**Task prompt:**
Entries follow. Give back exactly the lines starting at the one containing "[r2SCAN+rVV10 and r2SCAN] zinc telluride" and ending at the one containing "[r2SCAN+rVV10 and r2SCAN] TlSbP2S6", and no other lines.

Source data section start

[r2SCAN+rVV10 and r2SCAN] zinc beryllium telluride Zn3BeTe4 [I-42m]: position of the strongest Raman peak = 89 cm⁻¹, area percentage of the strongest Raman peak = 22, absolute Raman efficiency of the dominant peak = 310 ×10⁻⁹ per cm per sr, spectrally integrated Raman efficiency (all bands) = 1400 ×10⁻⁹ per cm per sr, average ion-clamped dielectric constant = 7.60
[r2SCAN+rVV10 and r2SCAN] AgGaP2S6 [C2]: position of the strongest Raman peak = 373 cm⁻¹, area percentage of the strongest Raman peak = 28, absolute Raman efficiency of the dominant peak = 1600 ×10⁻⁹ per cm per sr, spectrally integrated Raman efficiency (all bands) = 5900 ×10⁻⁹ per cm per sr, average ion-clamped dielectric constant = 6.57
[DFT-r2SCAN] LiBF4 [P3121]: position of the strongest Raman peak = 788 cm⁻¹, area percentage of the strongest Raman peak = 50, absolute Raman efficiency of the dominant peak = 8.1 ×10⁻⁹ per cm per sr, spectrally integrated Raman efficiency (all bands) = 16 ×10⁻⁹ per cm per sr, average ion-clamped dielectric constant = 1.68
[DFT-r2SCAN] SrZn2O3 [Immm]: position of the strongest Raman peak = 383 cm⁻¹, area percentage of the strongest Raman peak = 55, absolute Raman efficiency of the dominant peak = 29 ×10⁻⁹ per cm per sr, spectrally integrated Raman efficiency (all bands) = 52 ×10⁻⁹ per cm per sr, average ion-clamped dielectric constant = 4.14
[DFT-r2SCAN] BaZn2Si2O7 [Cmcm]: position of the strongest Raman peak = 957 cm⁻¹, area percentage of the strongest Raman peak = 22, absolute Raman efficiency of the dominant peak = 20 ×10⁻⁹ per cm per sr, spectrally integrated Raman efficiency (all bands) = 92 ×10⁻⁹ per cm per sr, average ion-clamped dielectric constant = 2.88
[r2SCAN+rVV10 and r2SCAN] zinc telluride ZnTe [P63mc]: position of the strongest Raman peak = 180 cm⁻¹, area percentage of the strongest Raman peak = 17, absolute Raman efficiency of the dominant peak = 7.5 ×10⁻⁹ per cm per sr, spectrally integrated Raman efficiency (all bands) = 45 ×10⁻⁹ per cm per sr, average ion-clamped dielectric constant = 7.78 [observed: ZnTe (F-43m): electronic permittivity 7.3 (optical dielectric constant)]
[r2SCAN+rVV10 and r2SCAN] MgBe2Te3 [Cc]: position of the strongest Raman peak = 130 cm⁻¹, area percentage of the strongest Raman peak = 21, absolute Raman efficiency of the dominant peak = 160 ×10⁻⁹ per cm per sr, spectrally integrated Raman efficiency (all bands) = 780 ×10⁻⁹ per cm per sr, average ion-clamped dielectric constant = 6.28
[DFT-r2SCAN] monoclinic LaTaO4: position of the strongest Raman peak = 726 cm⁻¹, area percentage of the strongest Raman peak = 18, absolute Raman efficiency of the dominant peak = 190 ×10⁻⁹ per cm per sr, spectrally integrated Raman efficiency (all bands) = 1000 ×10⁻⁹ per cm per sr, average ion-clamped dielectric constant = 4.72 [observed: electronic permittivity 4.63 (monoclinic P21/c, ceramic, 300 K, infrared reflectivity fit)]
[DFT-r2SCAN] lutetium yttrium oxide LuY7O12 [I212121]: position of the strongest Raman peak = 376 cm⁻¹, area percentage of the strongest Raman peak = 22, absolute Raman efficiency of the dominant peak = 44 ×10⁻⁹ per cm per sr, spectrally integrated Raman efficiency (all bands) = 200 ×10⁻⁹ per cm per sr, average ion-clamped dielectric constant = 3.76
[DFT-r2SCAN] Hg2OCl [C2/c]: position of the strongest Raman peak = 153 cm⁻¹, area percentage of the strongest Raman peak = 30, absolute Raman efficiency of the dominant peak = 1600 ×10⁻⁹ per cm per sr, spectrally integrated Raman efficiency (all bands) = 5500 ×10⁻⁹ per cm per sr, average ion-clamped dielectric constant = 6.13
[r2SCAN+rVV10 and r2SCAN] TlSbP2S6 [P21]: position of the strongest Raman peak = 289 cm⁻¹, area percentage of the strongest Raman peak = 9, absolute Raman efficiency of the dominant peak = 1500 ×10⁻⁹ per cm per sr, spectrally integrated Raman efficiency (all bands) = 17000 ×10⁻⁹ per cm per sr, average ion-clamped dielectric constant = 6.62
[r2SCAN+rVV10 and r2SCAN] Ba2GeTe2F2 [P-4m2]: position of the strongest Raman peak = 92 cm⁻¹, area percentage of the strongest Raman peak = 54, absolute Raman efficiency of the dominant peak = 6100 ×10⁻⁹ per cm per sr, spectrally integrated Raman efficiency (all bands) = 11000 ×10⁻⁹ per cm per sr, average ion-clamped dielectric constant = 6.47
[DFT-r2SCAN] strontium bismuth oxide SrBi2O6 [P-31m]: position of the strongest Raman peak = 577 cm⁻¹, area percentage of the strongest Raman peak = 82, absolute Raman efficiency of the dominant peak = 910 ×10⁻⁹ per cm per sr, spectrally integrated Raman efficiency (all bands) = 1100 ×10⁻⁹ per cm per sr, average ion-clamped dielectric constant = 4.05
[DFT-r2SCAN] Na3VO3S [R3c]: position of the strongest Raman peak = 847 cm⁻¹, area percentage of the strongest Raman peak = 25, absolute Raman efficiency of the dominant peak = 140 ×10⁻⁹ per cm per sr, spectrally integrated Raman efficiency (all bands) = 570 ×10⁻⁹ per cm per sr, average ion-clamped dielectric constant = 3.13
[DFT-r2SCAN] cubic Laves phase HfNi2: position of the strongest Raman peak = 131 cm⁻¹
[DFT-r2SCAN] niobium oxide Nb2O5 [C2]: position of the strongest Raman peak = 407 cm⁻¹, area percentage of the strongest Raman peak = 22, absolute Raman efficiency of the dominant peak = 420 ×10⁻⁹ per cm per sr, spectrally integrated Raman efficiency (all bands) = 1900 ×10⁻⁹ per cm per sr, average ion-clamped dielectric constant = 6.25
[DFT-r2SCAN] GaAlN2 [Pmc21]: position of the strongest Raman peak = 581 cm⁻¹, area percentage of the strongest Raman peak = 20, absolute Raman efficiency of the dominant peak = 31 ×10⁻⁹ per cm per sr, spectrally integrated Raman efficiency (all bands) = 160 ×10⁻⁹ per cm per sr, average ion-clamped dielectric constant = 4.76 [observed: Al0.5Ga0.5N (alloy, P63mc): electronic permittivity 4.4 (film, in the basal plane, infrared ellipsometry)]
[DFT-r2SCAN] cubic TmH2: position of the strongest Raman peak = 1203 cm⁻¹
[DFT-r2SCAN] ilmenite-type CuVO3 [R-3]: position of the strongest Raman peak = 680 cm⁻¹, area percentage of the strongest Raman peak = 57, absolute Raman efficiency of the dominant peak = 180000 ×10⁻⁹ per cm per sr, spectrally integrated Raman efficiency (all bands) = 320000 ×10⁻⁹ per cm per sr, average ion-clamped dielectric constant = 17.60
[DFT-r2SCAN] yttrium carbide Y4C3 [I-43d]: position of the strongest Raman peak = 128 cm⁻¹, area percentage of the strongest Raman peak = 55, absolute Raman efficiency of the dominant peak = 27000 ×10⁻⁹ per cm per sr, spectrally integrated Raman efficiency (all bands) = 49000 ×10⁻⁹ per cm per sr, average ion-clamped dielectric constant = 13.75
[r2SCAN+rVV10 and r2SCAN] Ba4BiAsO [I4mm]: position of the strongest Raman peak = 71 cm⁻¹, area percentage of the strongest Raman peak = 47, absolute Raman efficiency of the dominant peak = 1400 ×10⁻⁹ per cm per sr, spectrally integrated Raman efficiency (all bands) = 3100 ×10⁻⁹ per cm per sr, average ion-clamped dielectric constant = 8.17
[DFT-r2SCAN] monoclinic InNbO4: position of the strongest Raman peak = 496 cm⁻¹, area percentage of the strongest Raman peak = 14, absolute Raman efficiency of the dominant peak = 170 ×10⁻⁹ per cm per sr, spectrally integrated Raman efficiency (all bands) = 1200 ×10⁻⁹ per cm per sr, average ion-clamped dielectric constant = 4.84
[DFT-r2SCAN] M'-LuTaO4 [P2/c]: position of the strongest Raman peak = 821 cm⁻¹, area percentage of the strongest Raman peak = 33, absolute Raman efficiency of the dominant peak = 260 ×10⁻⁹ per cm per sr, spectrally integrated Raman efficiency (all bands) = 790 ×10⁻⁹ per cm per sr, average ion-clamped dielectric constant = 4.40 [observed: electronic permittivity 4.18 (M'-type fergusonite, P2/a, ceramic, 300 K, infrared reflectivity fit)]
[DFT-r2SCAN] BaSrCaSeO6 [F-43m]: position of the strongest Raman peak = 745 cm⁻¹, area percentage of the strongest Raman peak = 50, absolute Raman efficiency of the dominant peak = 160 ×10⁻⁹ per cm per sr, spectrally integrated Raman efficiency (all bands) = 310 ×10⁻⁹ per cm per sr, average ion-clamped dielectric constant = 3.73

Source data section end

**Result:**
[r2SCAN+rVV10 and r2SCAN] zinc telluride ZnTe [P63mc]: position of the strongest Raman peak = 180 cm⁻¹, area percentage of the strongest Raman peak = 17, absolute Raman efficiency of the dominant peak = 7.5 ×10⁻⁹ per cm per sr, spectrally integrated Raman efficiency (all bands) = 45 ×10⁻⁹ per cm per sr, average ion-clamped dielectric constant = 7.78 [observed: ZnTe (F-43m): electronic permittivity 7.3 (optical dielectric constant)]
[r2SCAN+rVV10 and r2SCAN] MgBe2Te3 [Cc]: position of the strongest Raman peak = 130 cm⁻¹, area percentage of the strongest Raman peak = 21, absolute Raman efficiency of the dominant peak = 160 ×10⁻⁹ per cm per sr, spectrally integrated Raman efficiency (all bands) = 780 ×10⁻⁹ per cm per sr, average ion-clamped dielectric constant = 6.28
[DFT-r2SCAN] monoclinic LaTaO4: position of the strongest Raman peak = 726 cm⁻¹, area percentage of the strongest Raman peak = 18, absolute Raman efficiency of the dominant peak = 190 ×10⁻⁹ per cm per sr, spectrally integrated Raman efficiency (all bands) = 1000 ×10⁻⁹ per cm per sr, average ion-clamped dielectric constant = 4.72 [observed: electronic permittivity 4.63 (monoclinic P21/c, ceramic, 300 K, infrared reflectivity fit)]
[DFT-r2SCAN] lutetium yttrium oxide LuY7O12 [I212121]: position of the strongest Raman peak = 376 cm⁻¹, area percentage of the strongest Raman peak = 22, absolute Raman efficiency of the dominant peak = 44 ×10⁻⁹ per cm per sr, spectrally integrated Raman efficiency (all bands) = 200 ×10⁻⁹ per cm per sr, average ion-clamped dielectric constant = 3.76
[DFT-r2SCAN] Hg2OCl [C2/c]: position of the strongest Raman peak = 153 cm⁻¹, area percentage of the strongest Raman peak = 30, absolute Raman efficiency of the dominant peak = 1600 ×10⁻⁹ per cm per sr, spectrally integrated Raman efficiency (all bands) = 5500 ×10⁻⁹ per cm per sr, average ion-clamped dielectric constant = 6.13
[r2SCAN+rVV10 and r2SCAN] TlSbP2S6 [P21]: position of the strongest Raman peak = 289 cm⁻¹, area percentage of the strongest Raman peak = 9, absolute Raman efficiency of the dominant peak = 1500 ×10⁻⁹ per cm per sr, spectrally integrated Raman efficiency (all bands) = 17000 ×10⁻⁹ per cm per sr, average ion-clamped dielectric constant = 6.62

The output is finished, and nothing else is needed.